Since the beginning of recorded history, communicating across borders has been difficult. In Europe, mainly, it involved clubs, pointy sticks and slingshots. Later, of course, tanks, heavy artillery and mustard gas were used to carry messages. They were effective, but expensive.

Recently, cross-border communication has become a subject of renewed interest. That's because a large chunk of Europe is scheduled to become one market in 1992.

The 12 European Economic Community (EEC) countries and their 320 million inhabitants alone represent the world's single richest market. The EEC is surrounded by the countries of the European Free Trade Association (EFTA) i.e. Switzerland, Sweden, Norway, Czechoslovakia, Poland, Hungary, Yugoslavia. In addition, the liberalization of Eastern Europe will add substantially to the size of this already huge market-that is if you're willing to accept zlotys, rubles and who knows what else.

In my view, the best way to successfully communicate across borders in Europe is to avoid making six classic mistakes-the ones we've made and unfortunately still make. I know the following is going to bend a few noses out of joint, but the article wouldn't be worthwhile if it didn't destroy some illusions.

Mistake 1-Reliance on an Agency Network

A sure path to disaster. In my experience, networks lead to considerable expense, poor quality and long delays. They don't work for advertising or public relations except possibly when high consumer budgets like Coca-Cola or General Motors are involved. Networks were designed by guys in expensive suits so they can jet all over Europe for billable meetings.

Years ago, when I worked for a large agency, we had a new business gimmick that almost always worked. Every European office manager would telex our potential new client saying something like: "Boniour from Paris.
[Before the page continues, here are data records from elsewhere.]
Computed values

| Compound | Space group | Method | Result |
|---|---|---|---|
| 0.96 µm layer of doped (1 × 10¹⁵/cm³) Al2AsSb | - | diode avalanche simulation with ionisation coefficients from HSE06-matched PBE bands and PBE phonons | V_BR 39.1 V |
| TlSbF8 | P-1, No. 2 | r2SCAN+rVV10 | magnetic moment 0.00 μB per atom |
Simulation summary

compound; symmetry; system; method; remark; result
Sn3GeO8; I-42m; external pressure of 15 GPa; DFT (PBEsol); -; "lattice parameter along the a axis 4.868 Å; cell parameter along the c axis 10.27 Å; calculated density 7.596 g/cm^3; mean nearest-neighbor separation 1.913 Å; minimum first-shell distance around Sn 1.994 Å; maximum first-shell bond length around tin 2.149 Å"
indium aluminum nitride (In3AlN4); Pc; (001) in-plane biaxial strain of +2%; DFT (PBEsol); -; "elastic strain energy 8.706 meV/atom; mean in-plane stress (negative in compression) 5.144 GPa"
Sb4Se3Te3; P-1; (001) in-plane biaxial strain of +2%; PBE+D3(BJ); doubtful: it relaxed to a cell whose proportions differ from the given one's by over 8%; "elastic strain energy 5.195 meV/atom; mean in-plane stress (negative in compression) 1.432 GPa"
tantalum tungsten titanium silicide (TaWTi2Si4); Pmm2; -; PET-OMat-S (machine-learned potential); -; formation energy per atom -0.32 eV atom⁻¹
bismuth scandium oxide (BiScO3); R3c; external pressure of 5 GPa; HSEsol; -; computed direct gap Eg,dir 4.247 eV
tantalum niobium oxide (TaNbO5); Pmc2_1; -; r2SCAN meta-GGA; doubtful; mh* (harmonic average over directions) 4.400 mₑ
intermetallic VFe4; Fmmm; -; DFT (PBEsol); -; computed band gap 0.00 eV
yttrium silver antimonide (YAgSb2); P4/nmm; -; DFT (PBE); -; N(E) within ~0.2 eV of EF 0.308 states/eV per atom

We are ready to be your agency in France." Getting telexes from nine or 10 cities at once was very flattering and very impressive to a communication manager with a nickel-and-dime budget.

it was also very likely the last time in his life he'd ever hear from any of these people. In truth, it was difficult enough even to get the managers to send the telexes on time, let alone cooperate on a communication program.

The fact is an agency office is a profit center. Unless an account is big enough, it will get very little attention. These people are under intense pressure to make bags of money. They're not going to assign experienced senior people to an account that belongs to another office. As a result, if you're lucky, you get the mail-room person looking after your activities in Paris.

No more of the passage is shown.